At the same time, the original Department of State Affairs devolved into six Boards, namely, Boards of Civil Service, Revenue, Rites, War, Justice, and Works. Under each of the six Boards, there were sub-departments called Si. The head of each board was Shangshu (Secretariat) and the vice-head Shilang (Vice Minister).
For each Si, there was also a Shilang (Vice Minister) and a Yuanweilang. The system of Three Councils and Six Boards evolved from the system of central civil servants and the feudal regime. Compared with the systems of previous dynasties, the structure was more complete and the distribution of responsibility was much clearer. The advent of this administration system signified the development and maturation of the feudal society, and most of its structures were retained until the Qing Dynasty.
The height of the development of imperial autarchy with concentrated state power was witnessed in the Ming and Qing Dynasties. In the heyday of the Ming Dynasty, Emperor Zhu Yuanzhang made many adjustments to the system of central civil servants.
Firstly, he abolished the position of Chief of Councillors, who was responsible for managing day-to-day affairs. This position, which was a relic from the Qin and Han Dynasties, was replaced by a Council of Ministers who were responsible for consulting on state affairs.
On military affairs, the Grand Regional Command was changed into Regional Commands of Five Armies. The power of the Six Boards was increased and a huge structure of eunuchs and secret organizations under its control was established. This was designed to increase the control that the Emperor had over the military.
The main change made to the central administration at this time was the abolishment of the Chief of Councillors. The Council of Ministers comprised of the three Hanlin Academics; the Prime, Secondary, and Common Assistant. The main responsibility of these assistants was piaoni (writing rescript and memorials for the Emperor).
After the Yongle Emperor, academics in the Council of Ministers gradually gained more rights to participate in state affairs, gaining legislative power in addition to their consultative services.
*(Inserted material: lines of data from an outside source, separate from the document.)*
Calculated properties

Formula  Space group  Theory  Cell volume per atom [Å3/atom]  expt.
SnSe  Cmc2<sub>1</sub>, no. 36  vdW-DF-cx  26  SnSe (Fm-3m): volume 27.27 Å³/atom (diffraction)
HfHgSe<sub>2</sub>  P-3m1, no. 164  r2SCAN+rVV10  26  -
Cu7PbSn  P4/nmm  DFT-PBE  16  -
Ni<sub>5</sub>Na<sub>3</sub>O<sub>10</sub>Br<sub>2</sub>  P1, no. 1  r2SCAN+rVV10  14  -
PdUAs  P-3m1, no. 164  DFT-r2SCAN  21  -
PbO  Pbcm, no. 57  DFT-PBE  22  volume 19.30 Å³/atom (diffraction)
Au<sub>2</sub>Gd  Fddd, no. 70  DFT-r2SCAN  22  -
TiCoRhSi  F-43m  r2SCAN+rVV10  13  -
KAgF4  P4/mmm  DFT-PBE  20  KAgF4 (I4/mcm): volume 16.46 Å³/atom (diffraction)
BeTi<sub>2</sub>ScC<sub>4</sub>  Immm, no. 71  DFT-r2SCAN  10  -
CoMgO<sub>2</sub>  R-3m, no. 166  r2SCAN+U  9  -
Eu<sub>2</sub>O<sub>2</sub>Br  I4/mmm, no. 139  DFT-PBE  22  -
Ir<sub>2</sub>Co<sub>2</sub>Fe  P6<sub>3</sub>/mmc, no. 194  DFT-r2SCAN  13  -
ZrTi2TaB6  Amm2  DFT-r2SCAN  10  -
Cr<sub>2</sub>Cs<sub>7</sub>F<sub>11</sub>  I4/mmm, no. 139  r2SCAN+U  22  -
Ti3V3Sb2  R32  DFT-PBE  16  -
Within r2SCAN+SOC, a neutral ruthenium antisite on the aluminum site in Al2Ru4NbTi [R-3m, No. 166] (32-atom cell, from the pure elements) (remark: doubtful: it includes the strain energy of another functional's geometry) is found to have an energy of formation of 2.7 eV.

A neutral O vacancy (site 5 of 6) in MgZn2O3 [P3m1] (36-atom cell, from the pure elements) was studied in PBEsol, where its energy of formation equals 4.4 eV.

Within revTPSS, neutral interstitial silicon in Si3Ge7 [R3m, No. 160] (40-atom cell, Si-rich) (remark: doubtful: it includes the strain energy of another functional's geometry) is found to have an energy of formation of 3.0 eV.

Within rSCAN, a neutral missing tin atom in SnCdO3 [C2/m, No. 12] (30-atom cell, from the pure elements) (remark: doubtful: it includes the strain energy of another functional's geometry) is found to have an energy of formation of 10.9 eV.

DFT results

* C4 Ga4 Mo7 Ta1 (C2/m), dopants close together: r²SCAN shortest Ta···Ta pair distance d_min 3.027 angstrom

From this point to the early Ming Dynasty this the Council of Ministers gradually evolved into the backbone of the state administration.
In the Qing Dynasty, state affairs were co-managed by the Chiefs of Eight Banners and the Grand Ministers of State Affairs. During the ruling period of Emperor Yong Zheng, wars were very frequent in the northwest of the country. Therefore, the Privy Chamber, later called the Privy Council, was established to manage military affairs.
Despite initially being a temporary stopgap measure, the Privy Council later evolved into a powerful department that eventually replaced the Conference of Grand Ministers of State Affairs, and bore the main responsibility for military affairs directly under the control of the emperor. The Privy Council was famously a very efficient and secret operation.
Over time, the powers of the Six Boards were gradually reduced, losing it’s position as the center of state administration, and it’s responsibility for issuing imperial orders.
In the Qing Dynasty, there were Five Imperial Courts; the Dali, Taichang, Guanglu, Taipu, and HongLu Courts. The legislative power of the Imperial Clan was greater than that of the Six Boards and among the Five Commissions, only the Commission for Education was retained, while the other four were gradually annexed by the Board of Works.